- _The problem_
Please answer these questions using the RFC excerpt:
1. What naming schema does it propose for binding files?
2. Which property does it say suffices to restrict the allowable parent nodes of a binding?
3. What is Kconfig to be exclusively responsible for?

This RFC therefore proposes an alternative naming schema <[vendor,]programming-model>.binding.ya[m]l. Files following this nomenclature MAY be placed anywhere in Zephyr's directory tree. They SHALL be placed as closely to their usage sites as possible, see CT encapsulation naming rules. The vendor part is optional when it is clear from context. Namely inside the Zephyr source tree the zephyr, prefix SHALL be left out, to ensure that files can be placed near to other similarly named files based on the programming model (i.e. API).

Additional Restrictions placed on Tree Structures

Similarly to JSON Schema and YAML Schema, we SHOULD be able to not only validate properties based on compatible strings but to also restrict node names for certain bindings (e.g. channel in ADC or iface, ipv6, etc. for well-defined network configuration nodes).

We SHOULD be able to restrict subnodes to certain parents, e.g. iface SHALL have to be explicitly whitelisted as allowable child node by network peripherals or channel as child node of ADC peripherals possibly including multiplicity in both cases. Therefore the iface and channel bindings SHALL be marked as "whitelist-only" and corresponding network driver nodes will have to include them explicitly in their "subnode-whitelist".

Similarly it SHOULD be possible to place restrictions on allowable parent nodes, e.g. to only let ipv6 or ieee802154 define that they only SHALL be subnodes of iface. This time encapsulation requirements are opposite, therefore it suffices to include a "parent-whitelist" property to such bindings possibly including allowed multiplicity ranges.

Configtree vs. Devicetree vs. Kconfig

Single instance vs. multi instance software component configuration

All software component instance configuration properties SHALL be deprecated in Kconfig and migrated to CT under the above rule sets.

Kconfig SHALL be exclusively responsible to select features, while all software component instance configuration SHALL be reserved to CT (including DT).

To make this more precise, the following rules SHALL apply:

  • Features (Kconfig) are represented as code while instance configuration will at some time be represented in memory (CT):
    • Use Kconfig to include or exclude code or enable or disable coded logic in the build.
    • Use CT to configure runtime software parameters, be they singletons (e.g. subsystem-level parameters or singleton drivers) or multiple instances (e.g. multiple instances of the same driver, multiple protocol instances, etc.).
  • Contributors can roughly use the following heuristic: Will the switch that I'm requiring mainly configure the content of flashed .text sections (Kconfig) or the content of boot-time stack/heap memory structures as initially represented by .data/.bss sections (CT)?

- _Recorded information_
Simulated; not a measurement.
{"step": "Al(CH3)3* → Al(CH3)2* + CH3*", "covered_by": "Br*, 6 in the cell, or 5.3 a nm²", "face": "Mo(110)", "about": "Part of a network of reactions for the thermal atomic layer deposition of Mo on itself. The slab was cut from the crystal at rev-vdW-DF2's lattice (a = 3.149 Å), and is 6.7 Å thick, with its lowest 50% of atoms held. In rev-vdW-DF2's tests of this slab with Cl, CO and an adatom, a finer k-mesh than the energies' moved an energy of adsorption by up to 0.03 eV (1.5%), a wider cell (where the site was the same) by 0.02 eV (0.8%), and more held layers by 0.02 eV (0.9%), where the percentages are of those energies' mean size. ", "method": "Plane-wave PAW DFT in our DFT code. rev-vdW-DF2 made the structures and vibrations, from starts that learned potentials proposed, and r²SCAN+rVV10, optB88-vdW and RPBE are single points on those structures. optB88-vdW is close kin to rev-vdW-DF2, so their agreement shows little. RPBE has no dispersion, so it binds large fragments too weakly, to the slab and to each other. A star marks what is adsorbed. Energies are electronic, with no zero-point energy unless they say so. PET-MAD ran with D3 dispersion. The slab is Mo64, with its lowest 32 atoms held, in a cell of 1.12 nm² by 25 Å, with a dipole correction. Its k-mesh is 2×2 shifted for structures and 3×3 for energies, which are extrapolated from a Gaussian smearing of 0.2 eV. Each energy had a search for lower electronic states. rev-vdW-DF2's also tested for a magnet, and the other methods have spin only where it found one. In a bond or a structure the slab's atoms are marked (s) and the layer's (l), and z is from the slab's highest atom under the layer alone. Atoms count as bonded within 1.22 times the sum of their covalent radii plus 0.1 Å, and hollows of different stacking aren't told apart. The layer's copies are spectators, and whatever the equation names is added to them. Every structure has that same count, which stay whole on the slab but are arranged anew, and its energy is taken against the layer alone, as its own search arranged it, which needn't be the lowest way. What is added can squeeze the spectators into the rest of a small cell, which can cost more than on a wide face at this coverage. Only a metal atom that is added, bare or in a complex, may bond to spectators, and not if one of its ligands is their like. Any other bond to one counts as another species, and so as another step. Whether such a layer would form, or last at a process's temperature, isn't tested here. Each reactant and product is at its lowest found, in a cell of its own with the whole layer. A lower form of Al(CH3)3* may lie behind a barrier.", "the_layer_alone_in_rev-vdW-DF2": {"copies_by_their_bonds": {"Br to 3 Mo": 6}}, "search": "The learned potential PET-MAD began 18 scans and 40 guesses with the bonds half made, tried tops in 64 further arrangements of the spectators, and refined the lowest. DFT tried 4 of its lowest paths, and a lower one may exist. Moves between sites, of the spectators too, are taken to be faster than the step.", "known_errors": ["Against 15 barriers of small molecules on Ru, Rh, Ir and NiAl, derived from measurements (three are those of functionals that match molecular beams, one of them RPBE), the mean absolute error was 0.41 eV (46% of the mean size) in rev-vdW-DF2, 0.50 (55%) in r²SCAN+rVV10, 0.35 (39%) in optB88-vdW and 0.16 (18%) in RPBE. On average rev-vdW-DF2 put the 7 from the gas 0.56 eV (77%) too low, the 5 splittings on the surface 0.29 eV (31%) too low and the 3 recombinations 0.28 eV (22%) too high. In rev-vdW-DF2, 29 differences between them of over 0.2 eV (0.87 on average) were 58% off, and 86% had the right sign. So rev-vdW-DF2 missed our pass mark (0.2 eV and 25%, with differences under 50% off and 85% right in sign). RPBE met it. Trends between faces are barely tested. No measured case had a halogen, a precursor or a large ligand, or was on Mo or a silicide.", "In all 26 whole reactions that were checked against tabulated enthalpies (of metal halides, carbonyls and RuO₄), all four methods put the way from the gaseous precursor to the film too far uphill, by a mean 1.6 to 1.9 eV a molecule (47% to 57% of the mean size). Their spread doesn't show this error, and how it's shared among the steps is unknown.", "That check is of clean faces. Among spectators only two values were checked, water's binding among O on Ru and CO's barrier to burning among O on Rh (with 0.44 of a layer, against the measured 0.5), and the mean absolute error was 0.18 eV (20% of the mean size) in rev-vdW-DF2, 0.33 (37%) in r²SCAN+rVV10, 0.18 (21%) in optB88-vdW and 0.27 (30%) in RPBE. These are too few for a pass.", "A lower arrangement may exist. For 28 of 280 early fragments on covered faces, a saddle's descent lay over 0.07 eV below the search's state: for two large precursors by about 1 eV, or a third of their binding, and otherwise by up to 0.4 eV.", "Of 161 random states and tops on covered faces, a search twice as long from another seed found one lower by over 0.1 eV for 29 (18%), by 1.12 eV at most, and only a higher one for 25. It found one for 1 of the 2 that had none.", "In 14 random cases with no spin in the narrower cells, VASP's r²SCAN+rVV10 gave the saddles' heights over their two ends within 0.008 eV of this program's on average (1.0% of their mean size), and 0.04 eV at worst."], "outcome": "The top is a saddle that was converged on DFT's forces, with a negative curvature along its mode. DFT relaxations from its two sides gave the structures before and after it. The Al–C distance is already 2.76 Å in the minimum before this saddle, which is past what counts as a bond. DFT also followed that first stretch, and its top lies 0.01 eV lower in rev-vdW-DF2.", "top_above_the_reactants_eV": {"covered": {"rev-vdW-DF2": 0.16, "r²SCAN+rVV10": 0.21, "optB88-vdW": 0.24, "RPBE": 0.21, "range": "0.08 eV, 39% of their mean size (0.08 eV without RPBE)"}}, "top_above_the_free_molecule_eV": {"covered": {"rev-vdW-DF2": -0.88, "r²SCAN+rVV10": -1.09, "optB88-vdW": -0.77, "RPBE": 0.86, "range": "1.95 eV, 217% of their mean size (0.32 eV without RPBE)", "signs": "differ"}}, "entrance": "PET-MAD pressed the molecule through the layer onto the slab and lifted it off in several ways, and DFT relaxed only the highest point of the lowest, with the height of its centre held. It lay 3.3 Å from the slab, and at -0.25 eV against the free molecule in rev-vdW-DF2. So no clear barrier over the gas was seen, but the potential may hide one further in.", "rates": {"about": "By transition-state theory, at kT/h over the highest in free energy of the top and the two sides, with no tunnelling, diffusion or count of equivalent paths. Where two fragments meet, a constant is per site, and is to be multiplied by both coverages. The adsorbate's atoms vibrate harmonically on a rigid slab, with imaginary modes and those under 50 cm⁻¹ raised to that, which understates the entropy of what is loosely bound. They leave out the layer's own vibrations and the entropy of its arrangements. The products apart have no energy here, so no rise to them is counted.", "°C": [200, 300, 400], "forward": {"rev-vdW-DF2_zero_point_change_to_the_top_eV": -0.02, "rev-vdW-DF2_prefactor_over_the_top_at_300_°C_per_s": "2.6e+12", "log10_rate_constant_per_s": {"rev-vdW-DF2": [10.9, 11.2, 11.4], "r²SCAN+rVV10": [10.4, 10.8, 11.0], "optB88-vdW": [10.1, 10.5, 10.8], "RPBE": [10.4, 10.8, 11.0], "range": [0.8, 0.7, 0.6], "range_without_RPBE": [0.8, 0.7, 0.6]}}, "from_the_gas": {"about": "Of an ideal gas that is trapped at every collision, and then either leaves or takes this step, on 15 sites a nm². It assumes a free way to where the path begins, which may be a ready hole in the layer, so the real chance may be orders of magnitude lower.", "collisions_per_site_and_s_at_10_Pa": [9500.0, 8600.0, 8000.0], "log10_chance_per_collision_if_the_way_in_is_free": {"rev-vdW-DF2": [0.0, 0.0, -0.2], "r²SCAN+rVV10": [0.0, 0.0, 0.0], "optB88-vdW": [0.0, -0.2, -0.7], "RPBE": [-15.8, -14.1, -12.9], "range": [15.8, 14.1, 12.9], "range_without_RPBE": [0.0, 0.2, 0.7]}}}, "in_rev-vdW-DF2": {"apart": {"Al(CH3)3*": "Al to 3 Mo; C to 1 Mo (×2)"}, "along_the_path": {"before": {"eV_against_the_top_on_the_structures_mesh": -0.04, "parting_Al1–C6_Å": 2.76, "bonded": "Al to 4 Mo; C to 1 Mo; C to 2 Mo; H to 1 Mo"}, "top": {"eV_against_the_top_on_the_structures_mesh": 0.0, "parting_Al1–C6_Å": 3.01, "bonded": "Al to 4 Mo; C to 1 Mo; C to 2 Mo"}, "after": {"eV_against_the_top_on_the_structures_mesh": -0.09, "parting_Al1–C6_Å": 3.42, "bonded": "Al to 3 Mo; C to 1 Mo; C to 3 Mo; H to 1 Mo; Al to a spectator's Br"}}, "at_the_top": {"bonds_to_the_slab_Å": {"Al1–Mo(s)": [2.69, 2.78, 2.79, 3.32], "C2–Mo(s)": [2.47], "C6–Mo(s)": [2.34, 2.39]}, "own_bonds_Å": {"Al1–C2": 2.07, "Al1–C10": 1.97}, "bader_charge_e": -0.15, "bader_charges_e": {"Al1": 1.68, "C2": -0.72, "C6": -0.5, "C10": -0.69}, "work_function_eV": {"the_layer_alone": 4.43, "with_it": 4.34}, "wavenumbers_cm-1": "230i 68 95 124 151 166 198 200 208 273 284 319 351 461 482 505 612 620 626 642 676 1126 1168 1176 1313 1327 1369 1372 1399 1404 2736 2809 2846 2932 2933 2995 2999 3005 3027", "to_the_nearest_spectators_Å": ["H5–Br(l) 2.83", "H9–Br(l) 3.01", "Al1–Br(l) 3.03"], "structure_Å": "Al1 0.00 0.00 2.11; C2 -1.69 1.13 2.50; H3 -2.52 1.65 1.96; H4 -1.21 1.93 3.09; H5 -2.19 0.43 3.18; C6 -0.54 -2.96 1.96; H7 -1.41 -2.32 2.23; H8 0.29 -2.76 2.65; H9 -0.94 -3.97 2.22; C10 0.64 -0.41 3.93; H11 0.71 0.53 4.51; H12 -0.08 -1.06 4.46; H13 1.62 -0.89 3.96; Mo(s) -0.67 -1.70 0.00; Mo(s) -1.58 0.96 0.04; Mo(s) 2.02 -1.51 -0.05; Mo(s) 1.22 0.99 -0.07; Mo(s) 0.20 -4.17 0.04; Br(l) -4.39 -0.98 2.08; Br(l) -3.90 -4.53 2.17; Br(l) 1.48 2.65 2.07"}}, "notes": ["On the clean face's lowest proposed path DFT found no saddle, as it only falls towards the products, so there is no top to compare.", "In RPBE the reactant lies above the free molecule at this structure, so barriers and rates from that state mean little there."], "doubts": ["Some of these results are doubtful; see the notes after them."], "notes_on_the_results": {"doubts": ["Al(CH3)3* has a rearranged layer or slab, and by themselves those relax to 0.86 eV above the reference layer in rev-vdW-DF2. That may be the cost of making room, or the search may have missed a lower surface, so its energy may be up to that much too high.", "In rev-vdW-DF2 1 of 6 starts of Al(CH3)3* didn't stay as they were. The lowest of those became Al(CH3)2* + CH3*, 0.16 eV below the given state, which may be short-lived.", "In rev-vdW-DF2 3 of 5 starts of Al(CH3)3* on the clean face didn't stay as they were. The lowest of those became Al(CH3)* + 2 CH3*, 1.31 eV below the given state, which may be short-lived.", "The top has a rearranged layer or slab, and by themselves those relax to 0.42 eV above the reference layer in rev-vdW-DF2. That may be the cost of making room, or the search may have missed a lower surface, so its energy may be up to that much too high."]}, "run_times": ["a search for a fragment's layers with the learned potential PET-MAD (78 atoms): 1,186 s on 16 vCPUs (AMD EPYC).", "anneals by molecular dynamics, and relaxations with a learned potential, and not DFT (70 atoms): 137 s on one shared H100.", "relaxations with a learned potential, and not DFT (70 atoms): 1 s on one shared H100.", "rev-vdW-DF2 relaxation of a slab in our DFT code, 5 runs (70 atoms): 35 to 579 s each on 16 vCPUs (AMD EPYC, Intel Xeon).", "rev-vdW-DF2 single point on a slab in our DFT code, with a search for lower electronic states, 4 runs (70 to 83 atoms): 18 to 619 s each on 16 vCPUs (AMD EPYC, Intel Xeon).", "a search for a fragment's poses with the learned potential PET-MAD (77 atoms): 574 s on 16 vCPUs (AMD EPYC).", "a search for a step's saddles with the learned potential PET-MAD, 2 runs (77 to 83 atoms): 784 to 877 s each on 16 vCPUs (AMD EPYC, Intel Xeon).", "a search for a fragment's poses among spectators with the learned potential PET-MAD (83 atoms): 526 s on 16 vCPUs (Intel Xeon).", "rev-vdW-DF2 search for a saddle and its ends in our DFT code, with the learned potential PET-MAD choosing the steps, 2 runs (83 atoms): 1,021 to 1,486 s each on 16 vCPUs (AMD EPYC, Intel Xeon).", "r²SCAN+rVV10 single point on a slab in our DFT code, with a search for lower electronic states, 2 runs (70 to 83 atoms): 139 to 157 s each on 16 vCPUs (AMD EPYC).", "optB88-vdW single point on a slab in our DFT code, with a search for lower electronic states, 2 runs (70 to 83 atoms): 65 to 88 s each on 16 vCPUs (AMD EPYC, Intel Xeon).", "RPBE single point on a slab in our DFT code, with a search for lower electronic states, 2 runs (70 to 83 atoms): 48 to 53 s each on 16 vCPUs (AMD EPYC, Intel Xeon).", "rev-vdW-DF2 force constants of an adsorbate by finite differences in our DFT code, 3 runs (83 atoms): 628 to 1,294 s each on 16 vCPUs (AMD EPYC, Intel Xeon)."]}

- _Reply_
1. <[vendor,]programming-model>.binding.ya[m]l
2. A "parent-whitelist" property
3. Selecting features